The next question is, should Mordred be tested by the same formula? Do people compare Mordred's stature with Arthur's? I suppose they must, but this seriously compromises Mordred's ability to engage in dirty tricks. Perhaps Mordred should have some sort of immunity factor to the emotional
repercussions of dirty tricks -- people turn a blind eye to his actions, figuring them necessary given Mordred's position.
Thus, Mordred's strategy is primarily to diminish the aggregate values of affection, trust, and submission toward Arthur. This gives us another handle on the problem of conflict behaviors: how does Mordred get people to reduce their values of affection, trust, and submission to Arthur?
The way to reduce affection is to arrange for Arthur to injure them, or to create the impression that Arthur injured them. One way to do so is to force Arthur to render a judgement against a person. Another method is to encourage a lady to attempt the seduction of Arthur. If her attempt fails, she'll resent Arthur, and if it succeeds, it can be put to even more mischief. The impression of injury can be created by false gossip; this in turn will require a set of verbs by which a character can yak about another's personality behind his/her back. By falsely putting such words into Arthur's mouth, Mordred can create the impression of injury -- so long as he's not caught. Of course, who'll do the catching? Arthur?
To reduce trust, Mordred must create scenarios that make it appear that Arthur is lying or reneging on his deals. This can get pretty intricate, but perhaps Mordred could go to people demanding "Who told you...?" regarding crimes that he really did commit, but implying that the reports of these crimes are lies. He could then accuse Arthur of lying. Perhaps. A more effective approach would be to advance the hypothesis that Arthur is carrying on an affair behind Guenevere's back.
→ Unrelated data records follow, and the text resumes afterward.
Relaxed structures from a DFT study of O on C's site next to a vacancy of C in SiC (P63mc); 4H polytype, on the hexagonal site of C and the quasi-cubic site of C

They can include metastable forms, forms that only their symmetry keeps from distorting, and reference structures, such as a clean host or a free molecule. Many lattices were held, and may come from another functional. Learned potentials proposed many of the starting structures, and made any amorphous part.

A supercell with the defect (78 C, 1 O and 80 Si atoms, charge +1, net moment 1 μB), relaxed in HSE06:
159
Lattice="-6.1558 10.6622 0 7.6948 -2.6655 -10.0772 -12.3116 -5.3311 0" pbc="T T T"
Si -3.044 -5.358 -10.072
Si -6.136 -5.342 -10.073
Si 1.547 -2.661 -10.075
Si 4.638 -2.671 -10.076
Si -0.008 0.002 -10.07
Si 3.085 -0.001 -10.071
Si -10.728 2.645 -10.073
Si -1.551 2.669 -10.075
Si 1.534 2.662 -10.074
C -3.033 -5.37 -8.176
C -6.13 -5.341 -8.184
C -7.697 -2.67 -8.188
C 1.548 -2.651 -8.189
C 4.645 -2.669 -8.188
C -4.631 -2.64 -8.187
C -1.548 -2.649 -8.188
C -9.253 -0.041 -8.199
C -3.117 0.024 -8.191
C -0.019 0.003 -8.185
C 3.083 0 -8.187
C -6.249 0.084 -8.226
C -10.692 2.646 -8.177
C -4.748 2.705 -8.222
C -1.596 2.668 -8.182
C 1.514 2.653 -8.186
C -3.082 5.337 -8.19
C -0.003 5.324 -8.188
C -6.135 5.373 -8.2
Si -6.66 2.069 -8.098
Si -4.586 -6.237 -7.553
Si -6.156 -3.557 -7.566
Si -3.073 -3.547 -7.556
Si 0 -3.525 -7.565
Si -7.706 -0.885 -7.581
Si -1.568 -0.871 -7.56
Si 1.534 -0.878 -7.562
Si 4.629 -0.891 -7.564
Si -4.679 -0.814 -7.578
Si -3.189 1.797 -7.576
Si -0.039 1.776 -7.558
Si 3.069 1.777 -7.564
Si -1.553 4.445 -7.561
Si 1.52 4.423 -7.56
Si -4.633 4.454 -7.577
Si -3.07 7.111 -7.565
Si 0.033 7.096 -7.558
Si -9.182 1.692 -7.502
Si -7.602 4.452 -7.502
C -7.692 -6.224 -5.674
C -9.237 -3.542 -5.672
C -6.159 -3.549 -5.673
C -3.084 -3.546 -5.663
C -10.775 -0.894 -5.662
C -1.557 -0.879 -5.662
C 1.532 -0.883 -5.671
C -7.687 -0.845 -5.674
C -4.65 -0.838 -5.67
C -12.294 1.769 -5.668
C -3.144 1.782 -5.666
C -0.026 1.778 -5.662
C -10.76 4.436 -5.663
C -4.65 4.42 -5.665
C -1.548 4.442 -5.663
C -6.165 7.111 -5.672
C -3.083 7.099 -5.672
C -9.207 1.762 -5.617
C -7.675 4.433 -5.619
O -6.166 1.787 -5.346
Si -6.151 -5.334 -5.056
Si -7.693 -2.651 -5.056
Si 3.08 0.003 -5.058
Si -4.622 7.999 -5.056
Si -1.53 7.989 -5.057
Si -4.631 -2.654 -5.047
Si -1.544 -2.658 -5.039
Si -9.245 -0.015 -5.016
Si -6.168 -0.027 -4.985
Si -3.087 0.008 -5.034
Si -0.005 0.002 -5.039
Si -10.771 2.667 -5.023
Si -7.727 2.687 -4.973
Si -4.597 2.696 -4.979
Si -1.558 2.671 -5.038
Si 1.529 2.66 -5.038
Si -9.241 5.339 -5.024
Si -3.081 5.327 -5.04
Si 0 5.325 -5.038
Si -6.152 5.352 -5.016
C -9.222 -5.338 -3.177
C -4.618 -2.656 -3.159
C -7.693 -2.647 -3.179
C -13.84 2.652 -3.178
C -12.3 5.33 -3.178
C -3.08 5.325 -3.152
C -7.697 7.997 -3.151
C -4.627 7.985 -3.178
C -10.769 -2.678 -3.146
C -12.308 -0.01 -3.15
C -9.235 -0.004 -3.136
C -6.157 0.011 -3.133
C -3.076 0.004 -3.146
C 0.008 -0.003 -3.147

To reduce submission, Mordred must get Arthur to do badly against the Saxons, either by refusing to fight them often enough, or failing to engage them in battle, or losing in battle, or bringing back few spoils when he is victorious. This would discredit Arthur in the eyes of those who support him militarily.
Another avenue concerns the Grail, which Mordred can deny as a propaganda ploy. Arthur is then put on the defensive, trying to prove its reality by getting Percival to find it, but Percival is reluctant.